By Celine Macura
Students have been tossing away their flash cards, deleting their Quizlet accounts and forgetting mnemonics due to the new testing approach being adopted in high schools around the country. Doing well on many of the new standard tests like the updated Advanced Placement (AP), SAT, and Common Core exams no longer require mass memorization tactics because of the exams’ more analytical formats.
Taking a closer look into students’ success, standardized test creators realized that many of their questions were requiring the wrong approach: rote memorization. The new exams instead urge students to use analytical tactics, encouraging the development of skills necessary in college and the workforce.
According to the College Board’s website, its goal is to focus high school classes “on the knowledge, skills, and understandings that research has identified as most important for college and career readiness and success” in addition to encouraging “a balance between breadth of content coverage and depth of understanding.” College Board test-makers have already redesigned many of their exams like the SAT and AP U.S., European, and World History exams and anticipate more changes over the next few years.
On the redesigned AP U.S. and European History exams, each multiple choice question requires students to respond to a stimulus in the form of a speech, painting, political cartoon, or other engaging source. The College Board is currently finalizing more changes to the AP World History exam so that it will consist entirely of stimulus-based multiple choice questions by 2017. A proposed revision of the AP Government and Politics test is currently being reviewed by the AP board to mimic the other exams by 2018.
Sophomore Brian Volk, who recently took the AP World History exam, said that the “stimulus-based questions really force you to use what you know and apply it.” While the test only consisted of a handful of analytical questions this year, Volk claims that they still affected the way he prepared for the questions.
AP European History teacher Ms. Dana Macrigiane has added more document-based multiple choice questions to her tests and has set aside class time to teach her students certain skills so that they would be familiar with the new types of questions. She said that although “the information taught hasn’t changed…some of the lingo used to describe certain types of questions has.”

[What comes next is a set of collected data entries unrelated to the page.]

Predictions of a model fitted to DFT for real and hypothetical materials (not first-principles results).

Compound  Symmetry  Functional  Valence band DOS mass [m_0]
NaTl2PuCl6  C2/m  ML-r2SCAN+U+rVV10  18
Li2Mg22N7F25  Amm2  ML-r2SCAN+rVV10  5
Na3VS4  I-4  ML-DFT-r2SCAN  4
Cs2Sr4Ca2AgAs5  Fm-3m  ML-r2SCAN+rVV10  5
K5Na5Ag2Te2O4  P4/mmm  ML-r2SCAN+rVV10  4
NaAm(CO3)2  C2/c  ML-DFT-r2SCAN  11
Na2FeF5  Pnma  ML-r2SCAN+U  17
La3ReO4(OH)2  P2_1/m  ML-DFT-r2SCAN  8
LuP6Se11  R3  ML-r2SCAN+rVV10  6
Ho3CuSiTe7  P6_3  ML-DFT-r2SCAN  1.3
Cs2Cd2Ge3P6  P4/nmm  ML-r2SCAN+rVV10  1.6
Na3AlO3  P-1  ML-DFT-r2SCAN  16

Task: estimate the ML-r2SCAN+rVV10 with HSE06 band edges result for TiN(001) on LaAlO₃(101̄0).
Answer: φ_Bn 0.9 eV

The College Board also altered the format of the SAT earlier this year to decrease the amount of memorization required. Instead of requiring students to know the definitions of obscure vocabulary words, the new test asks students to derive definitions based on their contexts. According to junior Josephine Zheng, who recently took the new SAT, the math section also includes more stimulus based questions. “The test wasn’t as focused on finding tricks and using the shortest way to get the answer, but it was filled with paragraph-long questions that required us to fully understand what we needed to solve for.”
The Common Core State Standards Initiative has similar goals: According to the official Common Core website, the new questions “are designed to ensure that students graduating from high school are prepared to take credit bearing introductory courses in two- or four-year college programs or enter the workforce.” New York’s Regents board said that “rather than asking students questions they can answer solely from their prior knowledge, the standards call for students to answer questions that depend on their having reading…with care.” The new Common Core Regents’ focus is not on a student’s ability to read a text but instead their ability to analyze a passage and make inferences based on said passage. Many math Regents exams have already adopted the new standards, and this year, the English exam will do so as well.
Changes have been implemented to better prepare students for their future, whether it includes a college path or an entrance into the workforce. The new AP, SAT, and Regents exams will stimulate a new nature to test preparation. Volk said, “It was necessary to culsult more study materials to prepared for this years changed exam.”